Tuesday, January 08, 2008

 

A Universal Basis For Science And Religion, Part 7

Universal Basis, Part 7- Neolithic

About ten thousand years ago we discovered that we could eat the grains of some grassy plants. This had some advantages that we couldn't say "no" to. A farmer could (in the right environment) produce more grain than he, or even his family, could eat. Even more important, grain could be stored in a dry environment so that the tribe could survive through a season of bad crops.

But this created a problem. The more farmers the more surplus, which created a strong motivation for an increased population. If we continued to govern ourselves by mutual conformity this would result in an unstable society. In addition we could not move our crops easily, so that the traditional method of fission and migration was not available.

The method of stabilization we chose still remains active. Our shaman said that we all had to worship his muse, who was a supershaman like Hermes or Odin. That
put us in a Bose-Einstein distribution in behavior space so that our society was stable as long as we had a central religion. The shaman, who represented the tribe to the muse, became a priest who represented the god to the tribe and partook of the god's authority.

This allowed him to take the surplus grain and store it for bad years and also use some of it to support technical specialists like potters and metalsmiths.
Eventually the village had to hire barbarians to guard the reserve grain and their leader became the king. The King's muse took over and became the top god.

Although we retain aspects of the post-Neolithic civilizations such as community religions with a Superking as the top god and authoritarian priests, in recent years priests have to share authority with secular bureaucrats.


According to Wikipedia, "Arnold Joseph Toynbee CH (April 14, 1889 – October 22, 1975) was a British historian whose twelve-volume analysis of the rise and fall of civilizations, A Study of History, 1934-1961, was a synthesis of world history, a metahistory based on universal rhythms of rise, flowering and decline, which examined history from a global perspective." It contained a description of the life-cycle of a [post-Neolithic] civilization in five steps:

(1) The creation of the civilization by a "Creative Minority" meeting a challenge.
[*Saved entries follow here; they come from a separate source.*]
With DD-PBE0 on HSE06 geometries, we obtain for Mo at an interstitial site in monoclinic hafnia [P21/c] (charge -3, spin 1/2, about C1 symmetry, nucleus: Hf with 7 O at 2.10 to 2.28 Å and 1 Mo at 2.55 Å, 2.55 Å from the atom with the most spin) (remark: hardly checked against measurements for such a metal; this charge is never the stable one; the orbital term is left out, and may be large; the isotropic part lacks core polarization) an isotropic component of the ¹⁷⁷Hf hyperfine tensor of 40.4 MHz and a dipolar ¹⁷⁷Hf hyperfine coupling constant T (A∥ = a_iso + 2T) of 6.35 MHz.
DFT results

RbNCO [R3m] by WC → energy of formation -1.02 eV/atom
sodium tribromide [P-1] by r²SCAN → energy of formation -1.02 eV/atom
InSb3Se2Te4 [R3m] by HSE06+D3(BJ) (remark: doubtful: it includes the strain energy of another functional's geometry) → energy of formation -0.23 eV/atom
BiAs3S2Te4 [R3m] by LDA → energy of formation -0.10 eV/atom
Hg2SnGeAs4 [I-42m] by LDA → energy of formation 0.05 eV/atom
Ag2SrO2 [C2/c] by r²SCAN (remark: doubtful) → energy of formation -1.28 eV/atom
CaInVF6 [P312] by HSE06 → energy of formation -3.21 eV/atom
LuScSi2O7 [C2] by PBEsol → energy of formation -3.26 eV/atom
LaLu5WO12 [P1] by r²SCAN → energy of formation -3.57 eV/atom
BaAg2MoS4 [I222] by BLYP (remark: not the ground state) → energy of formation -0.86 eV/atom
RbAgS [P-6m2] by r²SCAN → energy of formation -0.78 eV/atom
Cu3AgCl4 [I-42m] by SCAN (remark: doubtful: it includes the strain energy of another functional's geometry) → energy of formation -0.52 eV/atom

First-principles data

thallium tungstate (P-3m1) | G0W0 with spin-orbit coupling | computed VBM–CBM gap 4.8 eV
BaSrO2 (R-3m) | HSE06 hybrid DFT | computed VBM–CBM gap 4.2 eV
K4S3Cl2 (Pnma) | r2SCAN+rVV10 | computed VBM–CBM gap 1.8 eV
hafnium disulfide (I41/amd) | HSE06 hybrid DFT | computed VBM–CBM gap 1.4 eV [expt.: HfS2 (P-3m1): band gap 1.9 eV]
AuSnSe (P213) | r2SCAN meta-GGA | computed VBM–CBM gap 0.0 eV
cesium auride (Pm-3m) | DD-RSH-CAM with spin-orbit coupling | computed VBM–CBM gap 1.1 eV [expt.: optical gap 2.6 eV (CsCl type, 298 K)]
CsTa(PO4)2 (P21/m) | r2SCAN meta-GGA | computed VBM–CBM gap 3.5 eV
HZO (P21212) | HSE06 hybrid DFT | computed VBM–CBM gap 6.1 eV
PbI2 (P-3m1) | DD-RSH-CAM with spin-orbit coupling | computed VBM–CBM gap 2.6 eV [expt.: PbI2 (hexagonal, P-3m1): band gap 2.32 eV (298 K)]
NbNi2Si2 (I4/mmm) | r2SCAN meta-GGA | computed VBM–CBM gap 0.0 eV
K2AgSb (P63/mmc) | HSE06 hybrid DFT | computed VBM–CBM gap 0.5 eV
Ag2CO3 (P21/m) | HSE06+D3 | computed VBM–CBM gap 2.0 eV [expt.: optical gap 2.36 eV (from a Tauc plot for an indirect gap, at an unstated temperature, by diffuse reflectance, on a powder)]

Computed values

Formula & Symmetry & System & Functional & Remark & Result \\
\hline
cubic Ag$_{3}$PdSn$_{2}$Zr$_{2}$ & #224 & - & SCAN & doubtful: it includes the strain energy of another functional's geometry & formation energy referenced to the Fm$\bar{3}$m phases of ZrPd$_{2}$Sn and ZrAg$_{2}$Sn -10.04 meV atom⁻¹ \\
monoclinic CdHg$_{3}$S$_{6}$Zn$_{2}$ & #8 & - & TM & - & computed largest eigenvalue gap in the neighborhood of the Fermi level 0.507 eV; computed HOMO-LUMO gap 0.507 eV \\
tetragonal Ba$_{2}$S$_{6}$Th (100) & #137 & film 8.2 angstroms in thickness & PBEsol & - & γ$_{surf}$ 0.52 J m-2 \\
cubic perovskite SrFeO3 & Pm-3m & Zn substituting for Fe, 1 in 8 & r2SCAN & - & D(E) averaged from about 0.4 eV below to about 0.4 eV above E$_{F}$ 0.123 states/eV per atom; total magnetization of the cell 26.02 μ_B; maximum spin magnetic moment on a single atom 3.258 μ_B \\
monoclinic AlCo$_{3}$Cu$_{3}$ & #8 & - & MACE-MPA-0 (machine-learned potential) & - & average volume per atom 12.0 Å³/atom \\
Ba6IrPt & R-3 & (11-20) surface, 7.6 Å film & PBEsol & - & WF 2.23 eV \\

(2) When the challenge is met the civilization is taken over by the "Dominant Minority".

(3) The "External Proletariat", affected by the civilization but not in it, maintain pressure at the boundaries.

(4) The External Proletariat provides mercenaries to the Dominant Minority. The Palace Guard takes over the civilization and runs it into the ground.

(5) The "Internal Proletariat", the alienated non-elite of the civilization, seek escape through new religious cults.

The post-Neolithic civilizations were replaced by Western (i.e., euro-american) Civilization whose terminal period we are experiencing.